Reputation: 65006
Given a long
with bytes WXYZ
(where each letter is a byte), I would like some fast bit twiddling code that will create two longs
with the same bytes as the original, but interleaved with the 0 byte.
For example, given the long
with value ABCDEFGH
(each letter being one byte), produce the two longs:
0A0B0C0D
0E0F0G0H
Something equivalent to, but faster than:
long result1 = expand((int)(input >>> 32));
long result2 = expand((int)input);
long expand(int inputInt) {
long input = intputInt;
return
(input & 0x000000FF) |
(input & 0x0000FF00) << 8 |
(input & 0x00FF0000) << 16 |
(input & 0xFF000000) << 24;
}
Upvotes: 1
Views: 1171
Reputation: 106391
The following is about 25% faster for me (Java 7, benchmarked using Google Caliper), YMMV may vary according to your compiler of course:
long a = (input | (input << 16));
long result = (a & 0xFF000000FFL) + ((a & 0xFF000000FF00L) <<8);
The idea is to use a bit of extra parallelism vs. the original approach.

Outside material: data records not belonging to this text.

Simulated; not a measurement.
{"formula": "Ca2Zn(BO3)2", "space_group": "C2/m", "property": "elastic stiffness", "method": {"name": "r²SCAN, from the stresses under strains of about 1% with the atoms relaxed, at 0 K", "program": "dft", "known_error": "In our tests of r²SCAN on semiconductors and insulators without moments, the bulk modulus was typically 6% from the measured one (167 crystals), and the shear modulus 4%, mostly too high (57)."}, "notes": ["The constants are the independent ones, in Voigt's notation, with x along a and y in the plane of a and b.", "The remaining notes are on the crystal's structure and ground state.", "The gap in r²SCAN is typically 20 to 30% too narrow, by our tests."], "caution": "Some of these results are doubtful; see the notes after them.", "structure": {"cell": {"a": 8.758, "b": 5.039, "c": 5.874, "beta": 117.71}, "sites": [["Ca", "4i", 0.2033, 0, 0.6842], ["Zn", "2a", 0, 0, 0], ["B", "4i", 0.4515, 0, 0.2409], ["O", "4i", 0.2772, 0, 0.1387], ["O", "8j", 0.0449, 0.2658, 0.2912]], "relaxed_in": "r²SCAN", "starting_structure": "a calculated one from the Open Quantum Materials Database"}, "values": {"bulk_modulus_GPa": null, "shear_modulus_GPa": null, "young_modulus_GPa": null, "poisson_ratio": null, "elastically_stable": null, "elastic_constants_GPa": {"C11": 204, "C12": 84.4, "C13": 82.2, "C22": 296, "C23": 62.9, "C33": 185, "C44": 5.0, "C55": 53.7, "C66": 62.7, "C15": 6.3, "C25": -2.4, "C35": 2.3, "C46": 19.0}, "density_g_per_cm3": 3.81}, "ground_state": {"method": "r²SCAN", "program": "dft", "energy_above_hull_meV_per_atom": 44, "magnetic_order": "none"}, "notes_on_the_results": {"notes": ["No moduli are given, since a strain in the proportions ε₄ = 1, ε₆ = −0.3 costs too little to tell whether the crystal is mechanically stable."]}, "run_times": {"this_property": ["r²SCAN relaxation in a fixed cell for the elastic constants, 9 runs (11 atoms, 180 k-points): from 5 s (1 step) to 14 s (6 steps) on 16 vCPUs (AMD EPYC), summing to 98 s."]}}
0.4378], ["Y", 0.472, 0.0628, 0.6345], ["O", 0.289, 0.6479, 0.6807], ["O", 0.6464, 0.9288, 0.9593], ["O", 0.0174, 0.3603, 0.9501], ["O", 0.7024, 0.482, 0.7868], ["O", 0.2841, 0.7595, 0.3929], ["O", 0.1185, 0.7671, 0.6364], ["P", 0.7, 0.4581, 0.5045], ["P", 0.782, 0.9101, 0.8768], ["O", 0.3531, 0.9437, 0.9801], ["Y", 0.3253, 0.1281, 0.5309], ["O", 0.9957, 0.1025, 0.5949], ["P", 0.7722, 0.8862, 0.7937], ["P", 0.2699, 0.4904, 0.5269], ["O", 0.1063, 0.0672, 0.6536], ["P", 0.6078, 0.0433, 0.9319], ["O", 0.341, 0.8958, 0.5409], ["O", 0.9932, 0.6049, 0.4697], ["O", 0.6225, 0.3463, 0.7299], ["O", 0.815, 0.0922, 0.5449], ["O", 0.9448, 0.1429, 0.9785], ["O", 0.4516, 0.6569, 0.9801], ["O", 0.8912, 0.5849, 0.4047], ["O", 0.2506, 0.4693, 0.4805], ["O", 0.1128, 0.5108, 0.8966], ["P", 0.6582, 0.0258, 0.5446], ["O", 0.148, 0.0513, 0.3917], ["O", 0.6057, 0.0382, 0.5856], ["O", 0.0522, 0.6238, 0.9596], ["O", 0.6843, 0.3563, 0.5345], ["O", 0.439, 0.1472, 0.3918], ["O", 0.1633, 0.7721, 0.5026], ["O", 0.54, 0.3791, 0.9795], ["O", 0.8089, 0.2136, 0.6959], ["O", 0.8691, 0.7966, 0.8869], ["O", 0.3563, 0.6282, 0.5301], ["O", 0.557, 0.1011, 0.5193], ["O", 0.8581, 0.1381, 0.4646], ["O", 0.2619, 0.2227, 0.979], ["O", 0.7398, 0.4539, 0.6745], ["O", 0.3415, 0.3647, 0.5409], ["O", 0.763, 0.7216, 0.7932], ["O", 0.2634, 0.1225, 0.5979], ["O", 0.049, 0.7628, 0.4156], ["O", 0.0413, 0.8699, 0.9788], ["P", 0.896, 0.2797, 0.4572], ["O", 0.8199, 0.592, 0.7322], ["O", 0.7513, 0.0339, 0.9012], ["Y", 0.6278, 0.7405, 0.4843], ["Y", 0.9818, 0.6786, 0.5314], ["O", 0.1971, 0.8864, 0.6958], ["O", 0.7128, 0.9209, 0.8377], ["O", 0.0396, 0.3247, 0.4768], ["O", 0.0793, 0.1027, 0.5289], ["P", 0.1938, 0.0501, 0.6911], ["P", 0.2606, 0.7817, 0.6646], ["O", 0.9189, 0.9302, 0.7937], ["O", 0.8269, 0.4522, 0.9812], ["O", 0.7056, 0.709, 0.6762]]}, "definitions": "The barrier for holes is the channel's valence edge less the insulator's, and that for electrons is the insulator's conduction edge less the channel's. By our own rule, the glass's valence edge passes over one filled level for every 20 anions, which in oxides usually puts it 0.2 to 0.7 eV under the highest, and with nitrogen can put it further. Its conduction edge passes over up to as many empty levels that are spread over fewer than ten atoms.", "run_times": ["r²SCAN and HSE06 on the channel's crystal in our DFT code (8 atoms): 9 s on 16 vCPUs (AMD EPYC).", "melt, quench and vibrations of the glass with PET-MAD, 6 runs (112 atoms): 2,803 to 3,543 s each on 4 vCPUs (AMD EPYC).", "r²SCAN relaxation of the glass in our DFT code, 6 runs (112 atoms): 217 to 678 s each on 16 vCPUs (AMD EPYC).", "levels of the glass in our DFT code, once with HSE06 and twice with dielectric-dependent PBE0, 6 runs (112 atoms): 293 to 518 s each on 16 vCPUs (AMD EPYC, Intel Xeon).", "melt and quench of the insulator on the channel with PET-MAD, 10 runs (236 atoms): 594 to 3,563 s each on 16 vCPUs (AMD EPYC, Intel Xeon).", "r²SCAN relaxation of the stack in our DFT code, 10 runs (236 atoms): 132 to 321 s each on 16 vCPUs (AMD EPYC)."]}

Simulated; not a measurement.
{"formula": "Sc4Pd2PtAg", "space_group": "R-3m", "property": "relaxed structure and formation energy", "method": {"name": "r²SCAN", "program": "dft", "known_error": "On alloys and other crystals with few anions or none in our tests, it missed measured formation enthalpies by 0.05 eV per atom and volumes by 1.5% on average. Its competing phases and elements may have used any of our builds. Put on one zero, their energies agreed within 0.13 meV per atom in nine of ten, but about one magnetic run in fifty ended in another state."}, "notes": ["A learned potential took the relaxation's first steps, and DFT finished it. No distortion of lower symmetry was looked for, except any that an order of spins or orbitals brings, so the crystal may be unstable against one.", "The values with spin–orbit coupling rest on a further run, with no atom moved. All the others leave it out.", "The hull is built from a list of measured and predicted phases of these elements, in the same method. Most of those were relaxed by a learned potential and then loosely by DFT, which in a few left the potential's cell as it was.", "In our tests the cohesive energies of 22 transition metals missed by 0.4 eV per atom on average, and a compound carries its elements' errors in proportion.", "The states at the Fermi level are averaged over about 0.1 eV.", "A label such as Sc1 counts that element's sites, in the structure's order.", "The formation energy is relative to hcp Sc (ferromagnetic in r²SCAN, unlike the real metal; the moments lower that metal by about 40 meV per Sc atom), fcc Pd (ferromagnetic in r²SCAN, unlike the real metal; the moments lower that metal by about 10 meV per Pd atom), fcc Pt and fcc Ag.", "Our list of phases has no other structure of this formula, so none was compared."], "structure": {"cell": {"a": 4.691, "c": 23.039}, "sites": [["Sc", "6c", 0, 0, 0.1216], ["Sc", "6c", 0, 0, 0.372], ["Pd", "6c", 0, 0, 0.2486], ["Pt", "3a", 0, 0, 0], ["Ag", "3b", 0, 0, 0.5]], "relaxed_in": "r²SCAN", "before_relaxation": {"source": "a calculated one from the Alexandria database", "space_group": "R-3m", "cell": {"a": 4.717, "c": 23.139}, "sites": [["Sc", "6c", 0, 0, 0.1215], ["Sc", "6c", 0, 0, 0.3718], ["Pd", "6c", 0, 0, 0.2483], ["Pt", "3a", 0, 0, 0], ["Ag", "3b", 0, 0, 0.5]]}}, "values": {"formation_energy_eV_per_atom": -0.862, "energy_above_hull_meV_per_atom": 14, "cohesive_energy_eV_per_atom": 4.97, "band_gap_eV": 0.0, "states_at_fermi_level_per_eV_per_atom": 0.57, "unenhanced_sommerfeld_coefficient_mJ_per_K2_per_mol_of_atoms": 1.35, "density_g_per_cm3": 7.89, "volume_Å3_per_atom": 18.29, "magnetic_order": "none", "formation_energy_with_spin_orbit_eV_per_atom": -0.856, "band_gap_with_spin_orbit_eV": 0.0, "states_at_fermi_level_with_spin_orbit_per_eV_per_atom": 0.56, "dimensions_of_bonding": 3, "is_polar": false, "nearest_neighbours_Å": {"Sc–Pt": 2.8, "Sc–Pd": 2.84, "Sc–Ag": 2.9}, "neighbours": {"Sc1": "1 Pt at 2.80 Å, 4 Pd (3 at 2.84 and 1 at 2.93 Å), 3 Ag at 2.90 Å and 6 Sc (3 at 3.31 and 3 at 3.41 Å)", "Sc2": "4 Pd (1 at 2.84 and 3 at 2.91 Å), 3 Pt at 2.85 Å, 1 Ag at 2.95 Å and 6 Sc (3 at 3.24 and 3 at 3.31 Å)", "Pd": "8 Sc (4 at 2.84, 3 at 2.91 and 1 at 2.93 Å), 3 Ag at 3.30 Å and 3 Pt at 3.34 Å", "Pt": "8 Sc (2 at 2.80 and 6 at 2.85 Å) and 6 Pd at 3.34 Å", "Ag": "8 Sc (6 at 2.90 and 2 at 2.95 Å) and 6 Pd at 3.30 Å"}, "lowest_mixture_of_other_formulas": [{"formula": "Sc6Pd5Pt", "space_group": "Immm", "share_of_atoms": 0.375, "formation_energy_eV_per_atom": -0.984, "structure_is_from": "Alexandria"}, {"formula": "Sc4Pd3Pt", "space_group": "R-3m", "share_of_atoms": 0.25, "formation_energy_eV_per_atom": -1.022, "structure_is_from": "Alexandria"}, {"formula": "ScAg2", "space_group": "I4/mmm", "share_of_atoms": 0.188, "formation_energy_eV_per_atom": -0.292, "structure_is_from": "the Materials Project"}, {"formula": "Sc2Pt", "space_group": "Pnma", "share_of_atoms": 0.188, "formation_energy_eV_per_atom": -1.047, "structure_is_from": "the Materials Project"}], "energy_above_that_mixture_meV_per_atom": 14}, "notes_on_the_results": {"notes": ["No lower state came from starting with parallel spins."]}, "run_times": {"relaxation_and_ground_state": ["The learned potential PET-MAD, first guess at the structure, which DFT may not use (8 atoms): 12 s on 4 vCPUs (AMD EPYC).", "r²SCAN single point, 5 runs (8 atoms): from 9 s (256 k-points, light settings) to 17 s (784 k-points) on 4 vCPUs (AMD EPYC), summing to 62 s.", "r²SCAN relaxation (8 atoms, 256 k-points, 5 steps): 22 s on 4 vCPUs (AMD EPYC).", "r²SCAN single point with band energies (8 atoms, 338 k-points, bands at 154 k-points): 32 s on 4 vCPUs (AMD EPYC).", "r²SCAN single point with density of states (8 atoms, 108 k-points, 864-point k-mesh for the density of states): 18 s on 4 vCPUs (AMD EPYC).", "r²SCAN+SOC single point with density of states (8 atoms, 108 k-points, 864-point k-mesh for the density of states): 16 s on 16 vCPUs (AMD EPYC).", "Together these used 14 vCPU-minutes."]}}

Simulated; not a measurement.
{"formula": "Li5NCl2", "space_group": "R-3m", "property": "Seebeck coefficient against doping and temperature", "of": {"carriers": "holes"}, "method": {"name": "Boltzmann equation at a constant relaxation time, on HSE06's bands with spin–orbit coupling, as our own script fitted them to its levels and r²SCAN's", "program": "The DFT code and BoltzTraP2 26.3.1", "known_error": "In our only tests with gaps over 1 eV in r²SCAN, on three oxides and TiCoSb, whose gaps reach 2.2 eV, it fell short of all 14 measured coefficients, typically by a third."}, "notes": ["BoltzTraP2 interpolated the bands from 151 k-points that symmetry leaves distinct, and misses further points near the edges by about 1 meV.", "Each mass is that of one parabolic band with as many holes and the same conductivity or Seebeck coefficient.", "While one sign of carrier conducts, the coefficient depends on how the relaxation time changes with energy, and not on its length. The second set of values has scattering in proportion to the density of states, which in doped crystals missed measurements by more, nearly always falling short, and sometimes had the wrong sign.", "The highest power factor is sought among the dopings of 10¹⁷ to 10²¹ per cm³ that give the coefficient the carriers' own sign, and leave the Fermi level within 0.5 eV of the gap.", "Doping only moves the Fermi level in the static crystal's bands, which is crude at 10²¹ per cm³. Phonon drag and polarons are left out, and whether the crystal can be so doped or so heated isn't calculated.", "The remaining notes are on the crystal's structure and ground state.", "The gap in r²SCAN is typically 20 to 30% too narrow, by our tests."], "caution": "Some of these results are doubtful; see the notes after them.", "values": {"net_doping_per_cm3": [1e+18, 1e+19, 1e+20, 1e+21], "seebeck_coefficient_microvolt_per_K": {"300 K": [628, 430, 232, 56], "600 K": [689, 490, 292, 100], "900 K": [723, 525, 327, 132]}, "seebeck_coefficient_with_scattering_by_density_of_states_microvolt_per_K": {"300 K": [615, 417, 222, 51], "600 K": [679, 481, 283, 91], "900 K": [711, 513, 314, 117]}, "seebeck_coefficient_by_axis_microvolt_per_K": {"a": {"300 K": [628, 430, 232, 56], "600 K": [689, 490, 292, 100], "900 K": [723, 525, 327, 132]}, "c": {"300 K": [576, 380, 200, 95], "600 K": [719, 521, 330, 164], "900 K": [796, 598, 402, 216]}}, "conductivity_over_relaxation_time_1e18_per_ohm_m_s": {"300 K": [0.02, 0.2, 2.0, 19], "600 K": [0.02, 0.2, 2.0, 19], "900 K": [0.019, 0.19, 1.9, 18]}, "conductivity_over_relaxation_time_by_axis_1e18_per_ohm_m_s": {"a": {"300 K": [0.03, 0.3, 3.0, 29], "600 K": [0.029, 0.29, 2.9, 28], "900 K": [0.028, 0.28, 2.8, 27]}, "c": {"300 K": [1.1e-05, 0.00011, 0.00093, 0.01], "600 K": [1e-05, 0.0001, 0.00099, 0.013], "900 K": [1.2e-05, 0.00012, 0.0013, 0.016]}}, "fermi_level_below_the_valence_band_top_eV": {"300 K": [-0.13, -0.07, -0.01, 0.13], "600 K": [-0.31, -0.19, -0.06, 0.12], "900 K": [-0.49, -0.32, -0.13, 0.11]}, "conductivity_mass_in_electron_masses": {"300 K": [1.4, 1.4, 1.4, 1.5], "600 K": [1.4, 1.4, 1.4, 1.5], "900 K": [1.5, 1.5, 1.5, 1.6]}, "seebeck_mass_in_electron_masses": {"300 K": [2.8, 2.8, 2.7, 1.9], "600 K": [2.3, 2.3, 2.2, 1.8], "900 K": [2.0, 2.0, 1.9, 1.7]}, "highest_power_factor_over_relaxation_time_1e10_W_per_m_K2_s": {"300 K": 12, "600 K": 23, "900 K": 33}, "doping_at_that_power_factor_per_cm3": {"300 K": 2e+20, "600 K": 4e+20, "900 K": 6e+20}, "seebeck_coefficient_at_that_power_factor_microvolt_per_K": {"300 K": 165, "600 K": 171, "900 K": 173}, "gap_of_these_bands_eV": 3.12}, "structure": {"cell": {"a": 3.623, "c": 28.568}, "sites": [["Li", "3a", 0, 0, 0], ["Li", "6c", 0, 0, 0.1741], ["Li", "6c", 0, 0, 0.4333], ["N", "3b", 0, 0, 0.5], ["Cl", "6c", 0, 0, 0.2817]], "relaxed_in": "r²SCAN", "starting_structure": "a calculated one from the Materials Project"}, "ground_state": {"method": "r²SCAN", "program": "dft", "energy_above_hull_meV_per_atom": 0, "magnetic_order": "none"}, "notes_on_the_results": {"notes": ["The bands are r²SCAN's, corrected by a fit to HSE06's own levels at 58 k-points. Near the edges the fit misses a point that is left out of it by about 1 meV, on average.", "The bands have a gap of 3.12 eV, against a gap of 2.55 eV in r²SCAN with spin–orbit coupling.", "Within 0.3 eV of their top, the valence bands have maxima at the zone-boundary point k = (0, 0, 1.5) (one valley, shared by 2 bands). Here k is in the reciprocal axes of the conventional cell. Valleys with a barrier of under 15 meV between them count as one.", "The values without an axis are for grains of all orientations side by side. It can conduct under 5% as well along c as it does at best, so the coefficient there is of little use."]}, "run_times": {"this_property": ["r²SCAN+SOC single point with band energies, 3 runs (8 atoms, 100 k-points): from 5 s (bands at 49 k-points) to 11 s (bands at 112 k-points) on 16 vCPUs (AMD EPYC), summing to 24 s.", "r²SCAN+SOC single point with band energies, 2 runs (8 atoms, 100 k-points): 8 s (bands at 10 k-points) and 9 s (bands at 3 k-points) on 4 vCPUs (Intel Xeon).", "Gaussian-process model of a hybrid's correction to the bands, 3 runs: 2 s each on 4 vCPUs (AMD EPYC), summing to 6 s.", "HSE06+SOC single point with band energies, 2 runs (8 atoms, 50 k-points, light settings): 23 s (bands at 20 k-points) and 34 s (bands at 28 k-points) on 16 vCPUs (AMD EPYC).", "BoltzTraP2, band interpolation and Boltzmann transport (8 atoms, 4 bands, 151 irreducible k-points): 5 s on 4 vCPUs (AMD EPYC).", "BoltzTraP2, band interpolation and search for valleys (8 atoms, 4 bands, 151 irreducible k-points): 5 s on 4 vCPUs (AMD EPYC).", "Together these used 24 vCPU-minutes."]}}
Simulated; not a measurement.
{"formula": "TlAt5", "space_group": "Cm", "property": "orbital make-up of the electronic states", "method": {"name": "r²SCAN+rVV10, with Löwdin's projections of the states", "program": "our DFT code", "known_error": "In our tests on 61 crystals, our DFT code and VASP agreed within 0.05 eV on a centre and 1 point on a share nine times in ten, but another choice of orbitals often changes a share by 10 to 60% of itself, and typically moves a centre by 0.1 eV, or by 0.3 for an early metal's d and 0.7 for a metal's p."}, "notes": ["Our DFT code projects the states on free atoms' orbitals, made orthogonal by Löwdin's method, and our own script averages over energy, so counts and shares are approximate.", "A shell's centre is the mean energy of the middle 80% of its filled states, over all its element's atoms, and its marks are the means around their 10% and 90% points. Its count includes its share of the bonds, so a formally empty shell has one too.", "Energies are from the valence-band top, and states are counted down to −17 eV. A shell may have gaps between its marks, so its centre is a mean and needn't be a level. Weight in a distant band can pull a mark far out, and the centre too.", "The shares of the highest filled and the lowest empty state are means over any states that are degenerate with them. Those within 0.3 eV can differ, since a flatter band nearby can outweigh that state.", "The rest of the states lies in shells that aren't named, such as most elements' outer s, or in no orbital, as between the atoms.", "These states are calculated without spin–orbit coupling, which would split At 6p and Tl 6p, and could mix or swap the make-up of the band edges.", "The remaining notes are on the crystal's structure and ground state.", "Nearly all the compounds of At from which the hull is built are copies of like elements' compounds, so a missing competing phase is likelier than usual.", "Spin–orbit coupling, left out unless a result names it, is strong in At. In our r²SCAN tests it raised four astatides' formation energies by 0.2 eV per At atom, lowered KAtF₄'s by as much, and narrowed the astatides' gaps by up to 0.9 eV.", "The ground state's two gaps alone don't show whether spin–orbit coupling has inverted the bands.", "The gap in r²SCAN+rVV10 is typically 20 to 30% too narrow, by our tests.", "With spin–orbit coupling a gap in r²SCAN+rVV10 is usually too narrow, unless the bands are inverted, so it needn't be nearer the real one than the gap without."], "caution": "The crystal's structure or ground state is in some doubt; see the notes after the results.", "structure": {"cell": {"a": 11.872, "b": 4.706, "c": 11.039, "beta": 112.37}, "sites": [["Tl", "2a", 0, 0, 0], ["At", "2a", 0.1202, 0, 0.5283], ["At", "2a", 0.2504, 0, 0.3281], ["At", "2a", 0.3918, 0, 0.7222], ["At", "2a", 0.4254, 0, 0.1869], ["At", "2a", 0.6642, 0, 0.9021]], "relaxed_in": "r²SCAN+rVV10", "starting_structure": "a guess, made by putting other elements into another crystal's structure, with its cell estimated from like compounds, by learned potentials and a fit to DFT's volumes"}, "values": {"filled_shells": {"Tl 6s": {"electrons_per_atom": 2.0, "centre_eV": -4.58, "lower_mark_eV": -5.6, "upper_mark_eV": -0.9}, "Tl 6p": {"electrons_per_atom": 1.1, "centre_eV": -3.73, "lower_mark_eV": -14.7, "upper_mark_eV": -1.0}, "At 6p": {"electrons_per_atom": 5.0, "centre_eV": -1.85, "lower_mark_eV": -4.2, "upper_mark_eV": -0.5}}, "shares_within_0.3_eV_of_the_valence_band_top_percent": {"At 6p": 94, "Tl 6s": 4, "Tl 6p": 1, "the rest": 1}, "shares_within_0.3_eV_of_the_conduction_band_bottom_percent": {"At 6p": 89, "Tl 6p": 6, "Tl 6s": 1, "the rest": 4}, "shares_of_the_highest_filled_state_percent": {"At 6p": 99}, "shares_of_the_lowest_empty_state_percent": {"At 6p": 84, "Tl 6p": 11, "the rest": 5}}, "ground_state": {"method": "r²SCAN+rVV10", "program": "our DFT code", "energy_above_hull_meV_per_atom": 55, "magnetic_order": "none"}, "notes_on_the_results": {"notes": ["The remaining notes are on the crystal's structure and ground state.", "The crystal's relaxation moved far from the starting structure."]}, "run_times": {"this_property": ["Our DFT code, r²SCAN+rVV10 single point with density of states (6 atoms, 6×6×6 k-mesh, 13×13×13 k-mesh for the density of states): 2.0 min on 16 vCPUs (Intel Xeon)."]}}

The first line is a neat trick that produces garbage in bits 17-32, but you don't care as you are going to mask it out anyway. :-)
Upvotes: 3
Reputation: 3852
In C++ you could try to use a union:
typedef union
{
char bytes[8];
long value;
} PlatformSpecificSolution;
long expand(int valueInt)
{
PlatformSpecificSolution pss;
pss.value = valueInt;
pss.bytes[6] = pss.bytes[3]; pss.bytes[3] = 0;
pss.bytes[4] = pss.bytes[2]; pss.bytes[2] = 0;
pss.bytes[2] = pss.bytes[1]; pss.bytes[1] = 0;
// pss.bytes[0] = pss.bytes[0];
return pss.value;
}
I have no idea if this is faster (you will have to run benchmarks on the platforms that you want to support). This solution is definitely more error prone. You should always ask yourself, if the performance benefit outways the disadvantage of less maintainable code.
Upvotes: 0
Reputation: 1601
long expand(int inputInt) {
long input = intputInt;
return
(input & 0x000000FF) << 8 |
(input & 0x0000FF00) << 16 |
(input & 0x00FF0000) << 24 |
(input & 0xFF000000) << 32;
}
Upvotes: 0